I am trying to understand the derivation of the Viterbi algorithm for hidden Markov models. I understand that the motivation is to find the maximum probability path estimate, i.e.,
\begin{equation} \text{Choose } (\hat{X}_{k})_{k\le n} \text{ such that } \mathbf{P}[X_{k}=\hat{X}_{k} \text{ for all } k\le n] \text{ is maximized}. \end{equation}
We can use this lemma:
Let $H: \mathbb{R}\to [0,\infty)$ be a loss function, $X$ be a real-valued random variable such that $\mathbf{E}[H(X)]<\infty$, and $Y$ be a $(\mathrm{B},\mathcal{B})$-valued random variable. Suppose there exists a $\mathcal{B}$-measurable function $g: B\to \mathbb{R}$ such that \begin{equation*} g(y)=\displaystyle \arg\min_{\hat{x}\in \mathbb{R}} \int H(x-\hat{x})P_{X|Y}(y,dx) \text{ for all } y\in B ' \end{equation*} where $B '\in \mathcal{B}$ such that $\mathbf{P}[Y\in B ']=1$. Then, $g$ minimizes $\mathbf{E}[H(X-f(Y))]$.

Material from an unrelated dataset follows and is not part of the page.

{"compound": "V2O3(SeO3)2", "space_group": "P21/c", "system": "Cl-on-O substitution", "method": "ML-HSE06 hybrid DFT", "remark": "further charges may be stable", "E(+1/0) - E_VBM [eV]": 2.2}
{"compound": "BeS", "space_group": "F-43m", "system": "F on S's site", "method": "ML-HSE06 hybrid DFT", "remark": "further charges may be stable", "E(+1/0) - E_VBM [eV]": 3.6}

Thus, if we choose our loss function to be $H(x)=I_0(x-\hat{x})$, to find the maximum probability path estimate, we choose the functions $f_{k}$ such that \begin{equation*} (f_{0}(y_{0: n}),\ldots,f_{n}(y_{0: n}))= \displaystyle \arg\max_{(\hat{x}_{0: n})} \int \prod_{k=0}^{n} I_{0}(x_{k}-\hat{x}_{k}) P_{X_{0: n}|Y_{0: n}}(y_{0: n}, dx_{0: n}). \end{equation*} However, the product in this last expression confuses me; it seems like the entire expression is simply 0. Is there a reasonable interpretation of why there's a product, or is it just a result of how we formulated the derivation?